■ **Your assignment**: Only one stretch of the data below is needed. Output the lines from the one with "e⁻ + Hf(OMe)4(CO)" up to and including the one with "e⁻ + FeBr(CO)3", exactly as they stand.

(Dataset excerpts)
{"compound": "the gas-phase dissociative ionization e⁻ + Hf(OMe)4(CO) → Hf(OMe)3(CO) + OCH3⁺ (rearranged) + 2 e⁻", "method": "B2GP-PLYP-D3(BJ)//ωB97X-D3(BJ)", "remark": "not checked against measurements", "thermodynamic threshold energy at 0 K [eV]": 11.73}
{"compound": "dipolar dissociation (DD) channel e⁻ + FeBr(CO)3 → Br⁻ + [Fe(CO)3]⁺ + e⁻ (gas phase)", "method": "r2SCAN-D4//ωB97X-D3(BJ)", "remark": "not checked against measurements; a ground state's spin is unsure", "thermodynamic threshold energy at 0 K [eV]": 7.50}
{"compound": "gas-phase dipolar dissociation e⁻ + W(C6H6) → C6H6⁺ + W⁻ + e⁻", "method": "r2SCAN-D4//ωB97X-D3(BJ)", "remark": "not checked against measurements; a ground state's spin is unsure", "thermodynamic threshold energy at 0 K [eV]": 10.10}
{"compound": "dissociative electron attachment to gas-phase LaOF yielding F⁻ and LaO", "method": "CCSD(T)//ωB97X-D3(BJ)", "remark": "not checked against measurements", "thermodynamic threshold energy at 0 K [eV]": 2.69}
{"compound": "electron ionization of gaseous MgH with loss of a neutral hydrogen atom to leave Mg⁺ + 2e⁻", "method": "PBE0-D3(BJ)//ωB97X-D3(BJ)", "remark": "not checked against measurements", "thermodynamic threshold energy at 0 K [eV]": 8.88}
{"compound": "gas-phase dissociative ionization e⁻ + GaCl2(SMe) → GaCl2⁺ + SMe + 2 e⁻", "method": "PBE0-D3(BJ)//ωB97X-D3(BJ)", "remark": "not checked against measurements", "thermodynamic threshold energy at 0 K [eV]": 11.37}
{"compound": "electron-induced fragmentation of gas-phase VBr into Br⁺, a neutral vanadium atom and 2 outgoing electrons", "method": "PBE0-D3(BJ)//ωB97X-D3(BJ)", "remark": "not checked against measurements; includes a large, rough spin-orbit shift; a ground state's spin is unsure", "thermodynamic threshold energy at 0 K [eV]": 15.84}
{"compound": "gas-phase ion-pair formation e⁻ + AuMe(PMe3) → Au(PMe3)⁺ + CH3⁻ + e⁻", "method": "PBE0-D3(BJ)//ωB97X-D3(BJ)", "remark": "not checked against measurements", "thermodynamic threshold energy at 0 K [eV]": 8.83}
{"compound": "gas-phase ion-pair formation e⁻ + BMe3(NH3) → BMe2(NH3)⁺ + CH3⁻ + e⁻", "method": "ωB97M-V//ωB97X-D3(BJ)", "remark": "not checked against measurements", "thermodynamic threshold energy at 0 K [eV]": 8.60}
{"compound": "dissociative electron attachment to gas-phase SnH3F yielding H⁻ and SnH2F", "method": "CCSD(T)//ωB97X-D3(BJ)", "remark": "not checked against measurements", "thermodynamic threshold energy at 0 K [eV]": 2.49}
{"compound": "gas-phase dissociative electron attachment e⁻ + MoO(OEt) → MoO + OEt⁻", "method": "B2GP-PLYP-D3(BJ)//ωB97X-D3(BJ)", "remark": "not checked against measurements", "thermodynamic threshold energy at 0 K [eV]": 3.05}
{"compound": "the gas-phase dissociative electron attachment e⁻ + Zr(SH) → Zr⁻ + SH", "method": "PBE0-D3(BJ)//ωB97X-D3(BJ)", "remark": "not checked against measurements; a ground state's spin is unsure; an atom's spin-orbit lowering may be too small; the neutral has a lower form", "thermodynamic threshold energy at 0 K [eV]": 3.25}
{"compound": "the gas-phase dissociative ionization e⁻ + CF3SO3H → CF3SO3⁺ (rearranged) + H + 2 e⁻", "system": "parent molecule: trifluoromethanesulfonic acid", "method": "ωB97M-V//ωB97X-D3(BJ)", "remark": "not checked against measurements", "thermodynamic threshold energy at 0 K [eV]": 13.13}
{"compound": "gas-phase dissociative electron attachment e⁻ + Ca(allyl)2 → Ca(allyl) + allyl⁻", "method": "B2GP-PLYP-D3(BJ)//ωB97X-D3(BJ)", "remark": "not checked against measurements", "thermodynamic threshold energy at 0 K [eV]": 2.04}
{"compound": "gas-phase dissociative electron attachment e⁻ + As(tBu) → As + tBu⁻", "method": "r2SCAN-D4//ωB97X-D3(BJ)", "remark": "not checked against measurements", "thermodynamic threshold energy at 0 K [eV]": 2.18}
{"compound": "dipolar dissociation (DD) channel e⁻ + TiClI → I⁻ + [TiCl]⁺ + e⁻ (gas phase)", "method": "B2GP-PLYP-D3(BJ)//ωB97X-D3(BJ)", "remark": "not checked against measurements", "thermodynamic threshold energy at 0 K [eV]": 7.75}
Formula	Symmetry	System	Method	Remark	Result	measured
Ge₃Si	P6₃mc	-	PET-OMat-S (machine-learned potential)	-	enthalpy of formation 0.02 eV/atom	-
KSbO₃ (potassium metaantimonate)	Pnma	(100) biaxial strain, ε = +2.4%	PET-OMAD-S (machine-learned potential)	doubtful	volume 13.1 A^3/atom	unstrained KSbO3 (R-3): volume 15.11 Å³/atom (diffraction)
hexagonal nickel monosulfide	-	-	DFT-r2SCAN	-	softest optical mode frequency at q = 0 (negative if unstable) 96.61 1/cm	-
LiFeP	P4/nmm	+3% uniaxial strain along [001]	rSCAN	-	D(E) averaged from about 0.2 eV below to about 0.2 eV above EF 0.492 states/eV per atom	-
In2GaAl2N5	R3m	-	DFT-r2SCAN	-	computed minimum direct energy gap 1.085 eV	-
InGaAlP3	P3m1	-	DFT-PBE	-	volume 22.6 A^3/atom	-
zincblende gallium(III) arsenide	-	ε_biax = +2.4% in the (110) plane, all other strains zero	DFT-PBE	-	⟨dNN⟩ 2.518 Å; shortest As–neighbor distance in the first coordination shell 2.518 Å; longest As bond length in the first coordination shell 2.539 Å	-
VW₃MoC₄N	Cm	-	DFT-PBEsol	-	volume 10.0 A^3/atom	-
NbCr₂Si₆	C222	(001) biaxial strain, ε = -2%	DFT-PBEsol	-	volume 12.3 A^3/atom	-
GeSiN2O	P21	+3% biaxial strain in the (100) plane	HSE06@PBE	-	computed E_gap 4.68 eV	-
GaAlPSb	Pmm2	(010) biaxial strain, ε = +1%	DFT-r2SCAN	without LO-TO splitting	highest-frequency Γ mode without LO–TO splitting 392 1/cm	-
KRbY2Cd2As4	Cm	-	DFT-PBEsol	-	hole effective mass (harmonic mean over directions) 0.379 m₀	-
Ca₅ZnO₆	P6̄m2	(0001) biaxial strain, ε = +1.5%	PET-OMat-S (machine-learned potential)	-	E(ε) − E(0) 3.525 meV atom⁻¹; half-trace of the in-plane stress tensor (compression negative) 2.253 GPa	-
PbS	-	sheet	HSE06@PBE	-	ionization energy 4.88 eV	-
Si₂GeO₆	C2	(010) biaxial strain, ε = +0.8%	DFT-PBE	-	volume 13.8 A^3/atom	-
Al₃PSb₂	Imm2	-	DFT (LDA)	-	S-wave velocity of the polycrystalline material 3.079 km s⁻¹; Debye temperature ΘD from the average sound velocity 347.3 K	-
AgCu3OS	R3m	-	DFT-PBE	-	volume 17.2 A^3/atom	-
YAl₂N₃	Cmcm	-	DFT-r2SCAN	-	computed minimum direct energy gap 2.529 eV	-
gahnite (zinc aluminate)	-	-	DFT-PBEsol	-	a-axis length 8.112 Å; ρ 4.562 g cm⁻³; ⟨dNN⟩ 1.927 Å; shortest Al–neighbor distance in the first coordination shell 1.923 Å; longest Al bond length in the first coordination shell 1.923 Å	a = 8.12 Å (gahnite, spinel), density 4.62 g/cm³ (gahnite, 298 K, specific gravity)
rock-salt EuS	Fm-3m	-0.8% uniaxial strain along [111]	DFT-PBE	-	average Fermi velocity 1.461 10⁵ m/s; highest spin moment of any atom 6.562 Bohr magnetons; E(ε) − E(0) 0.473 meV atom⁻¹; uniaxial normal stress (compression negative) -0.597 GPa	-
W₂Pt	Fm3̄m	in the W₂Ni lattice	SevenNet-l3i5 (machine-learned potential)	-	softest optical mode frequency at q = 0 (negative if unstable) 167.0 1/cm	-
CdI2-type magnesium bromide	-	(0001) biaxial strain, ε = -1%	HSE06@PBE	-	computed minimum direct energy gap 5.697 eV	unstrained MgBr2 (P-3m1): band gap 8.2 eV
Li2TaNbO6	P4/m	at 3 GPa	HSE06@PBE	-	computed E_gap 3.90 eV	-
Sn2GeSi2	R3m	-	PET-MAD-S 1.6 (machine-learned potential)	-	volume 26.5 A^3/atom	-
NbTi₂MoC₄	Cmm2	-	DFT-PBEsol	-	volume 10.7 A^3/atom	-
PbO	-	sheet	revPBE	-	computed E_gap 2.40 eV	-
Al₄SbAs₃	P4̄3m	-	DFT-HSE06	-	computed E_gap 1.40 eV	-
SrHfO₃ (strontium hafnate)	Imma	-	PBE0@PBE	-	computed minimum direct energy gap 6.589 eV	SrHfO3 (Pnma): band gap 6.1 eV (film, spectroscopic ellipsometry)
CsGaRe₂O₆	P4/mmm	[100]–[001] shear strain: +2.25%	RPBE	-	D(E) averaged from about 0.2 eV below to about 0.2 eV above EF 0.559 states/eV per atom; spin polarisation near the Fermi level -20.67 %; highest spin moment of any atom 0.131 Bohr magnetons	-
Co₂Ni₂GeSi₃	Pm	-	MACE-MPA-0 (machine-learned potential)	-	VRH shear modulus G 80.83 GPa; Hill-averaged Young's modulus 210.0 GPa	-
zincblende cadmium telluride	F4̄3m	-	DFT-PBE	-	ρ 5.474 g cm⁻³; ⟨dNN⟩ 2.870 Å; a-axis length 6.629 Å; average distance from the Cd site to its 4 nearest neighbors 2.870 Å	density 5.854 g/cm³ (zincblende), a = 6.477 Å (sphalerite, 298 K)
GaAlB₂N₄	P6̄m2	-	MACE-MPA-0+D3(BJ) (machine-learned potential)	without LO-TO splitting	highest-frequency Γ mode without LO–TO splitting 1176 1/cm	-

---

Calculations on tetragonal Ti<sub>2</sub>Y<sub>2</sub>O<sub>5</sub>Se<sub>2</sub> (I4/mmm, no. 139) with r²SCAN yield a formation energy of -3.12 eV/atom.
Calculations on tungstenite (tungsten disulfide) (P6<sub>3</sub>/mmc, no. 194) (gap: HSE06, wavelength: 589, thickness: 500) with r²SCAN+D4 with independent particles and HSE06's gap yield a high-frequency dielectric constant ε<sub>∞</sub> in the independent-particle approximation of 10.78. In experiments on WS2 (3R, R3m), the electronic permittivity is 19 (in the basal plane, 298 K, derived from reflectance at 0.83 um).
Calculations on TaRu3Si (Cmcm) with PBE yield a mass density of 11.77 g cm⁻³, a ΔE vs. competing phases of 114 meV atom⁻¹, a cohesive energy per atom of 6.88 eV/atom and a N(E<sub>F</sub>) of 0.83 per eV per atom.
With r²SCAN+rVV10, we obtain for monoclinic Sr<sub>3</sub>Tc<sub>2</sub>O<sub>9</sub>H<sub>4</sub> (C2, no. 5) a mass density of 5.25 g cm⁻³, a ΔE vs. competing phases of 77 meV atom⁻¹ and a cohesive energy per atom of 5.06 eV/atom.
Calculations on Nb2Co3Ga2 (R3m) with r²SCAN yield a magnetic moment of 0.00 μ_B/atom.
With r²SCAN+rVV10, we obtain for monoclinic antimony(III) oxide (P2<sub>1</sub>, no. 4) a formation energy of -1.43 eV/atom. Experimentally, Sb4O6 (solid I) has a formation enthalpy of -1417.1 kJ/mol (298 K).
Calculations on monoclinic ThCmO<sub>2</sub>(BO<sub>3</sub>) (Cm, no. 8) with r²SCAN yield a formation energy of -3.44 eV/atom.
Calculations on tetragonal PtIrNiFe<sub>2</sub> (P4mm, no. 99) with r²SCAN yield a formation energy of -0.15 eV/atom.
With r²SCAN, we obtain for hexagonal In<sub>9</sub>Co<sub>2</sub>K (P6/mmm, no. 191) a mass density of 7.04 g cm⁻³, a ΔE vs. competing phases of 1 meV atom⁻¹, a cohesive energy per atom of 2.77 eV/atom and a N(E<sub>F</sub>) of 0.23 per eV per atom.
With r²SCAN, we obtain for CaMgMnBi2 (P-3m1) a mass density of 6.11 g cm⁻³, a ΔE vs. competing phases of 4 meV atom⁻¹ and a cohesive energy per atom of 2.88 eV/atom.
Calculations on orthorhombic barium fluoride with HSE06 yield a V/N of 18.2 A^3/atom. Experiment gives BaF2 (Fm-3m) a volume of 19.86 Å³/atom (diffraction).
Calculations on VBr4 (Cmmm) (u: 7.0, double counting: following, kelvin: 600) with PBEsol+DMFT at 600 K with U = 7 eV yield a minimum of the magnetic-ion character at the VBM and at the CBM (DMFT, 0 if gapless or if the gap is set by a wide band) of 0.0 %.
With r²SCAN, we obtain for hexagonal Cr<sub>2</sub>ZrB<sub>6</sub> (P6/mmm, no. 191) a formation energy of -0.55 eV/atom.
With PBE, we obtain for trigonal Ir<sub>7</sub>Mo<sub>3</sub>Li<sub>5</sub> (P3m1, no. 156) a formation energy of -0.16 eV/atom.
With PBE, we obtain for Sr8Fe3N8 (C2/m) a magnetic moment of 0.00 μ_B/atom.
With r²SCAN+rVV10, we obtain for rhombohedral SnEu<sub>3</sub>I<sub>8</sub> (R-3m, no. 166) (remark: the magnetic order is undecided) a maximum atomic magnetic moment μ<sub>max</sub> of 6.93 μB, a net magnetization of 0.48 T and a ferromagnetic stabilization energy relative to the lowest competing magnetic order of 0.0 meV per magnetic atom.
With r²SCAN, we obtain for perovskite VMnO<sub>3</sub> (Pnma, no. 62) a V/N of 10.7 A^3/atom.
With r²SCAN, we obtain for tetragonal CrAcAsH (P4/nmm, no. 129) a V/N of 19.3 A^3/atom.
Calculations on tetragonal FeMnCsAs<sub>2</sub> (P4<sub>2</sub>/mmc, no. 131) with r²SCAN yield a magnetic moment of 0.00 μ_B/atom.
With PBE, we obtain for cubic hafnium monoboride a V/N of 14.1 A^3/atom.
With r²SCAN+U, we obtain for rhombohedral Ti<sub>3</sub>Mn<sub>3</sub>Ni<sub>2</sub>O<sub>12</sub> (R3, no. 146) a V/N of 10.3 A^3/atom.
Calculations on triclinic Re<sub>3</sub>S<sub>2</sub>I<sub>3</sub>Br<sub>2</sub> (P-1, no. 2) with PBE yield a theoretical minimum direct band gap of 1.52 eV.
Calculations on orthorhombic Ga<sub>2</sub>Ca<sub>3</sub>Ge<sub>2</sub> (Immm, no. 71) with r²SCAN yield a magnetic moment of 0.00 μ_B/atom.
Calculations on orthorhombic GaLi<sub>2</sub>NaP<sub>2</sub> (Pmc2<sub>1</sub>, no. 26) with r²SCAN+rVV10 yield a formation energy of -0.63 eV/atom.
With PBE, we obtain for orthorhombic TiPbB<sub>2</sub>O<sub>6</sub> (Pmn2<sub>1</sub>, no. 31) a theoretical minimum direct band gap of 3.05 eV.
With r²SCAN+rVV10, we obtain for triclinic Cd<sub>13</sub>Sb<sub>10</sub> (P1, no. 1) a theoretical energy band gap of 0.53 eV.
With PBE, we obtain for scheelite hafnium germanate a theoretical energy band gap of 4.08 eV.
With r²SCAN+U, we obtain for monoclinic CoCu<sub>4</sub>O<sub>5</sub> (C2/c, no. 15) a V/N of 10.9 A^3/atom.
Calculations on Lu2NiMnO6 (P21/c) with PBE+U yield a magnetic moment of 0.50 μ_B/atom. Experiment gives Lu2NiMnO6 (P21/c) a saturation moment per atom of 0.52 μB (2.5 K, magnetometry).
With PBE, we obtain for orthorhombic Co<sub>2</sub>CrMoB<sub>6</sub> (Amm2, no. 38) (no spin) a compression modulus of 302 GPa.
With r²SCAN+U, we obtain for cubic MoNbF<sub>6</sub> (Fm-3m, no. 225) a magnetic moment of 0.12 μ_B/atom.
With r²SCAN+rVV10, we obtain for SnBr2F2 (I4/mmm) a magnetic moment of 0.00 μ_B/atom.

■ **Task result**:
{"compound": "the gas-phase dissociative ionization e⁻ + Hf(OMe)4(CO) → Hf(OMe)3(CO) + OCH3⁺ (rearranged) + 2 e⁻", "method": "B2GP-PLYP-D3(BJ)//ωB97X-D3(BJ)", "remark": "not checked against measurements", "thermodynamic threshold energy at 0 K [eV]": 11.73}
{"compound": "dipolar dissociation (DD) channel e⁻ + FeBr(CO)3 → Br⁻ + [Fe(CO)3]⁺ + e⁻ (gas phase)", "method": "r2SCAN-D4//ωB97X-D3(BJ)", "remark": "not checked against measurements; a ground state's spin is unsure", "thermodynamic threshold energy at 0 K [eV]": 7.50}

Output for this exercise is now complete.